Heck, my mom spanked me whenever I got out of line (not often) and I turned out just fine. After a few spankings, all it was a crook of my mother’s eyebrow to let me know I’d been warned. I’ve never been to jail. I graduated and married before having a child. I respect others, drive the posted speed limit, help out my neighbors, practice good manners and call my parents at least once a week. My husband needed a few more spankings and restrictions than I did, but the structured discipline of the Army turned out a fine citizen. He served our country for 22 years.
So, that blows the whole “don’t hit little Johnnie because he will have issues” theory right out of the water.  

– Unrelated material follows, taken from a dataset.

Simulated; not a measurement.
{"film": "amorphous In–Ga–Zn oxide (In:Ga:Zn = 2:1:1)", "defect": "one Cl in place of an O", "series": "Cl atoms in place of O in amorphous In–Ga–Zn oxide (In:Ga:Zn = 2:1:1), from site to site", "method": "Plane-wave PAW DFT in our DFT code, at the one k-point (¼, ¼, ¼) and at the film's own fixed lattice. r²SCAN found the structures, with the middle of a smooth cutoff at 330 eV in the searches and then at 540 eV. HSE06, DD-PBE0 and HISS are single points at those structures, at 510 eV. DD-PBE0 has 1/ε∞ = 0.267 of exact exchange, by the film's calculated ε∞, and HISS is a double range-separated hybrid. An even number of electrons was relaxed without spin, and then tested for a lower magnetic state in r²SCAN, but not in the hybrids. \"HSE06, relaxed\" is no single point, but has each structure converged again in HSE06. At each charge DFT relaxed starting structures about the site. Where a first round of those gave a form of the wanted sort, with an even number of electrons, a learned potential proposed more. The lowest form of that sort was taken, which needn't be the lowest in the cell. Where hops were searched, it then settled, step by step, into any lower minimum that it reaches, with its charge kept, over less than 0.2 eV or before any hop. The film wasn't annealed about it. At +1 it's the ion Cl⁻ at the chosen O's site, or within 2.5 Å of it. At −1, r²SCAN searched for a form that traps two further electrons on metals, of which one lies within 4.2 Å of that site or of the ion. Its starts had the ion at or beside its site, so its parting into a neutral vacancy and a distant ion wasn't searched. Where there is none, or the level (+1/−1) lies over the conduction edge, it's a shallow donor as far as this search shows, and any such trap is at most metastable. Charge 0 wasn't searched, since all three traps of one electron that we tested gave it to the band in a larger cell. A formation energy has the Fermi level at the same method's conduction edge, counts Cl from ½Cl₂ and O from ½O₂ at rest, and has Kumagai and Oba's correction for a charge's images. A level (q/q′) is the Fermi level at which those charges' lowest forms tie. Unless they say otherwise, levels are counted from the same method's conduction edge in the perfect cell, with its atoms at rest, so a positive one is in the band. The valence edge is that cell's highest filled level, and a level under it means that the holes would rather be in the band. Two charges' forms may lie at different places, and what is calculated from both then includes the energy of that move. The edges are from a 2×2×2 mesh through Γ. Electrons that spread over more than a quarter of the atoms are the band's, and give no value. Atoms' charges and spins, lengths and harmonic wavenumbers are r²SCAN's, the last with all but the defect's own atoms held. A free energy adds the ideal gases, those atoms' modes and an O₂'s spin states, less the chosen O's three modes for each O of the film that those atoms include or replace, and no other change in the film's vibrations or edges. To see whether the glass itself had relaxed, each of r²SCAN's forms was undone and relaxed, which can miss a gain. A form one hop away wasn't, and may include one. It's the end of a hop that was recorded, and others may end lower. In, Ga and Zn count as bonded to O, F or N within 2.65, 2.35 and 2.5 Å, and to Cl within 0.35 more. Two anions are bonded within 2.1 Å, or 2.3 with Cl. A metal's count of O leaves out an added O₂. Its bond to O is broken or made if it passes that length by 0.15 Å on both sides. Coordinates are in Å from the middle of the defect's anions, or from the O that has most of a lone hole, as are a form's distances to the chosen site and to other forms. The film's change leaves out any atom that is added or taken out, with its bonds.", "film's_making": "The film is modelled by 8 cubic, periodic and stoichiometric cells of 171 atoms, with no surface and no hydrogen of their own. A learned potential cooled each from a melt, at 10 K/ps from 1,900 to 700 K, at no pressure. r²SCAN relaxed the cells to zero pressure, though a cube keeps a shear stress of about 1 GPa, and aged them: it put a vacancy (neutral, and +2) or a proton at each O, or a hydride beside each metal atom, relaxed, undid that and relaxed again, and kept any form that was over 0.04 eV lower with no O–O or metal–metal bond. A wider search can still find lower ones. A sputtered or ALD film isn't made so, and its structure may differ.", "known_errors": "At 30 sites of ten such defects in three compositions, r²SCAN's search was repeated with up to twice the starts and other random shakes. Of their 55 forms, 51 kept their energy within 0.05 eV. The other four differed by 0.3 to 0.5 eV (20 to 35% of r²SCAN's mean gap), two each way, so a search can miss a lower form. The two that fell were among the five traps beside F or Cl, so the level (+1/−1) may well be too high, there by 0.15 eV. A neutral vacancy at the site, with the ion at the best place that was found for an added one, is often lower than the form at −1. Built and relaxed at ten sites each, and where it kept its electrons, it was up to 0.15 eV lower for F, but 1.0 to 1.7 at five of Cl's, which would lower the level by 35 to 60% of that gap. In cells four times as large, relaxed again in r²SCAN at the lower cutoff and with no new search, 55 formation energies moved by 0.13 eV, and 39 levels by 0.12 (root mean squares; both about 9% of that gap). Those of charged added O, of two holes and of two trapped electrons moved by up to 0.5. Those figures leave out five more traps of two electrons, which were tried later as they seemed frail. Of all ten, two of the four whose filled level lay within 0.55 eV of r²SCAN's conduction edge gave their electrons to the band there, and none of the six deeper ones did. At the same structures, 16 r²SCAN levels differed in VASP by 0.04 eV, and 47 formation energies by 0.08 (root mean squares; 3 and 6% of that gap). In three compositions this defect's formation energy at +1 was higher there, by 0.17 eV (11%) on average, for a reason that we haven't traced. From each method's conduction edge, 27 two-electron levels of added O, and of N, F or Cl in an O's place, lay on average 0.60 eV higher in r²SCAN than in the RPA with G₀W₀'s edge, and 0.42 higher in HSE06 (20 and 14% of G₀W₀'s gap). DD-PBE0's and HISS's differed from the RPA's by 2 and 4% of it (root mean squares).", "lab_check": "No energy or level of this defect in an amorphous film was compared with a measurement, so those and their trends with composition are unchecked. In crystals, the enthalpies of making ZnCl₂, GaCl₃ and InCl₃ from their metals' oxides and Cl₂, with O₂ given off, were compared with measured ones, at 298 K and with r²SCAN's harmonic modes. HSE06's were 0.06 eV off for each Cl (a root mean square; 25% of these small enthalpies), within our bar of 0.2 eV, r²SCAN's 28%, DD-PBE0's 24% and HISS's 9%. HSE06's changes between metals were off by 12% of the measured changes, within our bar of 50%. None has dispersion, which would lower these open crystals, so errors may cancel there. HSE06's gap of amorphous InGaZnO₄ is 21% under measured ones, and DD-PBE0's and HISS's are 8 to 9% over.", "cell": {"atoms": "In36 Ga18 Zn18 O99", "side_Å": 13.07, "film's_density_g/cm³": 6.1}, "site": "cell 1, site 106 (In4), an O that was chosen at random, apart from its cell's others", "that_O_in_the_perfect_film": {"its_metals_(and_how_many_O_each_has)": "In at 2.10 Å (5 O), In at 2.17 Å (6 O), In at 2.19 Å (6 O), In at 2.38 Å (5 O)", "Bader_charge_e": -1.3, "electron's_potential_energy_over_the_mean_at_O_eV": -0.39, "atoms_within_3.5_Å_of_it_xyz": "O 0.00 0.00 0.00; In 0.36 2.07 0.07; In -2.07 -0.66 0.12; In 0.93 -1.62 1.14; In 1.05 -0.33 -2.11; O 2.06 -1.65 -0.92; O -1.20 -2.02 1.69; O -1.53 -2.21 -1.22; O 1.79 1.65 -1.70; O -2.74 0.52 -1.59; O -0.96 2.79 -1.34; O -0.67 2.63 1.81; O -0.64 -0.31 -3.35"}, "cell's_gap_eV": {"r²SCAN": 1.39, "HSE06": 2.46, "DD-PBE0": 3.31, "HISS": 3.38, "HSE06, relaxed": 2.52}, "calculated_static_permittivity_in_the_correction": 13.8, "charges": [{"charge": "+1", "starting_structures": "26", "it_is": "a chloride ion", "its_anions": [{"atom": "Cl", "its_metals_(and_how_many_O_each_has)": "In at 2.60 Å (5 O), In at 2.61 Å (5 O), In at 2.68 Å (5 O)", "Bader_charge_e": -0.66}], "from_the_chosen_site_Å": 0.6, "film's_change": {"furthest_move": "O by 0.88 Å", "move_over_0.5_Å": "1 O, 1 In and 1 Zn", "bonds_broken": "1 In–O", "bonds_made": "3 In–O and 1 Zn–O"}, "atoms_within_3.5_Å_xyz": "Cl 0.00 0.00 0.00; In -2.44 -0.81 -0.40; In 0.43 2.51 -0.58; In 1.32 -2.07 1.09; O 2.10 -1.62 -1.40; In 1.31 -0.32 -2.76; O 0.49 -1.03 2.85; O -0.62 2.79 1.23; O -1.63 -2.22 -1.71; O -2.02 -2.20 1.35; O 1.79 1.69 -2.21; Zn -1.46 -1.22 2.92", "its_own_atoms'_wavenumbers_cm⁻¹": [236, 203, 132], "formation_energy_eV": {"r²SCAN": 1.48, "HSE06": 1.87, "DD-PBE0": 2.23, "HISS": 2.34, "HSE06, relaxed": 1.91}, "of_which_the_images'_correction_in_r²SCAN_eV": 0.1, "to_add_for_a_free_energy_eV": {"against": "1 bar of Cl₂ and 0.2 bar of O₂", "100 °C": -0.05, "250 °C": -0.07, "400 °C": -0.09}}, {"charge": "−1", "starting_structures": "41, of which 30 shared their charge with a band, or had no bond to hold it", "it_is": "a chloride ion, with two electrons trapped near it", "its_anions": [{"atom": "Cl", "its_metals_(and_how_many_O_each_has)": "In at 2.51 Å (5 O), In at 2.61 Å (5 O), In at 3.00 Å (3 O)", "Bader_charge_e": -0.67}], "trapped_electrons": {"of_the_highest_filled_level": "In with 3 O has 22% (and gains 0.66 e), In with 5 O has 13% (and gains 0.40 e)", "closest_of_those_metals": "In–In at 2.74 Å, against 3.12 in the perfect film"}, "from_the_chosen_site_Å": 0.64, "film's_change": {"furthest_move": "O by 1.29 Å", "move_over_0.5_Å": "2 O, 1 In and 2 Zn", "bonds_broken": "2 In–O and 1 Zn–O", "bonds_made": "1 In–O and 2 Zn–O"}, "atoms_within_3.5_Å_xyz": "Cl 0.00 0.00 0.00; In 0.37 2.41 -0.59; In -2.47 -0.76 -0.38; In 1.36 -2.59 0.64; In 1.23 -0.42 -2.76; O 2.06 -1.81 -1.49; O -0.72 2.83 1.17; O -1.61 -2.18 -1.68; O 1.74 1.59 -2.24; O 0.35 -0.86 3.12; O -2.26 -2.04 1.42; Zn -1.52 -1.13 2.94", "its_own_atoms'_wavenumbers_cm⁻¹": [254, 183, 120], "trapped_electrons'_Kohn–Sham_level_from_the_conduction_edge_eV": {"r²SCAN": -0.12, "HSE06": -0.65, "DD-PBE0": -1.41, "HISS": -1.09, "HSE06, relaxed": -0.81}, "formation_energy_eV": {"r²SCAN": 2.26, "HSE06": 2.17, "DD-PBE0": 1.81, "HISS": 2.02, "HSE06, relaxed": 2.13}, "of_which_the_images'_correction_in_r²SCAN_eV": 0.09, "to_add_for_a_free_energy_eV": {"against": "1 bar of Cl₂ and 0.2 bar of O₂", "100 °C": -0.05, "250 °C": -0.07, "400 °C": -0.1}}], "between_the_charges'_forms_in_r²SCAN_Å": {"+1 and −1": 0.0}, "levels_from_the_conduction_edge_eV": {"(+1/−1)": {"r²SCAN": 0.39, "HSE06": 0.15, "DD-PBE0": -0.21, "HISS": -0.16, "HSE06, relaxed": 0.11}}, "stablest_of_these_charges_at_the_conduction_edge,_before_any_hop": {"r²SCAN": "+1", "HSE06": "+1", "DD-PBE0": "−1", "HISS": "−1", "HSE06, relaxed": "+1"}, "those_methods_agree_on_it": false, "formation_energy_of_this_site's_bare_vacancy,_before_any_settling_elsewhere,_by_charge_eV": {"+2": {"r²SCAN": 3.88, "HSE06": 4.29, "DD-PBE0": 5.1, "HISS": 5.67, "HSE06, relaxed": 4.35}, "0": {"r²SCAN": 3.81, "HSE06": 3.58, "DD-PBE0": 3.63, "HISS": 4.06, "HSE06, relaxed": 3.57}}, "energy_of_filling_it_from_½Cl₂,_with_electrons_at_the_conduction_edge_eV": {"from charge 0 to +1": {"r²SCAN": -2.33, "HSE06": -1.71, "DD-PBE0": -1.41, "HISS": -1.71, "HSE06, relaxed": -1.67}, "from charge +2 to +1": {"r²SCAN": -2.4, "HSE06": -2.43, "DD-PBE0": -2.88, "HISS": -3.33, "HSE06, relaxed": -2.44}}, "notes": ["At charge −1, in r²SCAN, the highest filled level lies over the conduction edge or within 0.3 eV of it, so in a larger cell the band may take its electrons.", "In r²SCAN, HSE06 and relaxed HSE06 it's a shallow donor here, unless the ion can leave its site behind, and this form at −1 is at most metastable."], "note_on_the_runs": "A run of rough relaxations has up to four, with the time of all and the steps of the longest.", "run_times": ["rough r²SCAN relaxations of a search, in our DFT code, 34 runs (171 atoms): 134 to 2,187 s each on 4 vCPUs (AMD EPYC, Intel Xeon).", "relaxations with a learned potential, and not DFT (171 atoms): 5 s on one shared H100.", "r²SCAN relaxation and single point, in our DFT code, 2 runs (171 atoms): 221 to 566 s each on 8 vCPUs (AMD EPYC, Intel Xeon).", "single points in HSE06, DD-PBE0, HISS, with the search for lower states, in our DFT code, 2 runs (171 atoms): 52 to 58 s each on one H100.", "HSE06 relaxation and single point, in our DFT code, 2 runs (171 atoms): 26 to 29 s each on one H100.", "r²SCAN force constants by finite differences, in our DFT code, 3 runs (171 atoms): 213 to 800 s each on 8 vCPUs (AMD EPYC, Intel Xeon).", "the molecule Cl₂ in each method, with its modes, in our DFT code (2 atoms): 168 s on 8 vCPUs (AMD EPYC).", "the molecule O₂ in each method, in our DFT code (2 atoms): 291 s on 8 vCPUs (AMD EPYC).", "rough r²SCAN relaxations of a search, in our DFT code (171 atoms): 64 s on 8 vCPUs (AMD EPYC).", "r²SCAN relaxation and single point, in our DFT code (171 atoms): 13 s on one H200.", "single points in HSE06, DD-PBE0, HISS, with the search for lower states, in our DFT code (171 atoms): 39 s on one H200.", "HSE06 relaxation and single point, in our DFT code (171 atoms): 28 s on one H200.", "single points in r²SCAN, HSE06, DD-PBE0, HISS, with the search for lower states, in our DFT code (171 atoms): 138 s on one H200.", "single points in HSE06, with the search for lower states, in our DFT code (171 atoms): 36 s on one H200."]}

No one wants to go to an upscale restaurant to eat an expensive meal only to have it ruined by the shrieking, bouncing, undisciplined kids of irresponsible parents. Going to these places are for special occasions only, like anniversaries, birthdays, Mother’s Day, etc., and we want to enjoy our meal in peace and enjoy the atmosphere of the dining facility.
Case in point: Soon after the walk-in opened, my husband and I went to see an R-rated movie with lots of vampires, blood and guts, violence, etc. We settled in as the movie was just starting and our ears were assaulted by shrieking, bouncing and crying little kids sitting near us, and their parents kept right on chatting on their cell phones!  We tried moving, but by that time, the theater was full. We went to the manager and asked for our money back. We don’t pay hard-earned money to see a film we cannot enjoy and hear because of people bringing children to an R-rated movie. Disclaimers clearly state you must be 18 to enter. We haven’t been back since. We frequent the drive-in in Jesup and can roll our windows up if the cars next to us get too loud. Better still, we rent movies and watch them in the comfort and quietness of our own home.  
I also have a child, a daughter, who is now 21. We taught her at an early age what good manners are and to respect others. She says please and thank you as well. I had to tear her behind up a time or two and she turned out great. Graduated with A’s and a few B’s, has a  job, is not pregnant and helps out her neighbors. She’s well-adjusted.
I will close with this: “Spare the rod and spoil the child.” There, I said it. And I mean every word of it.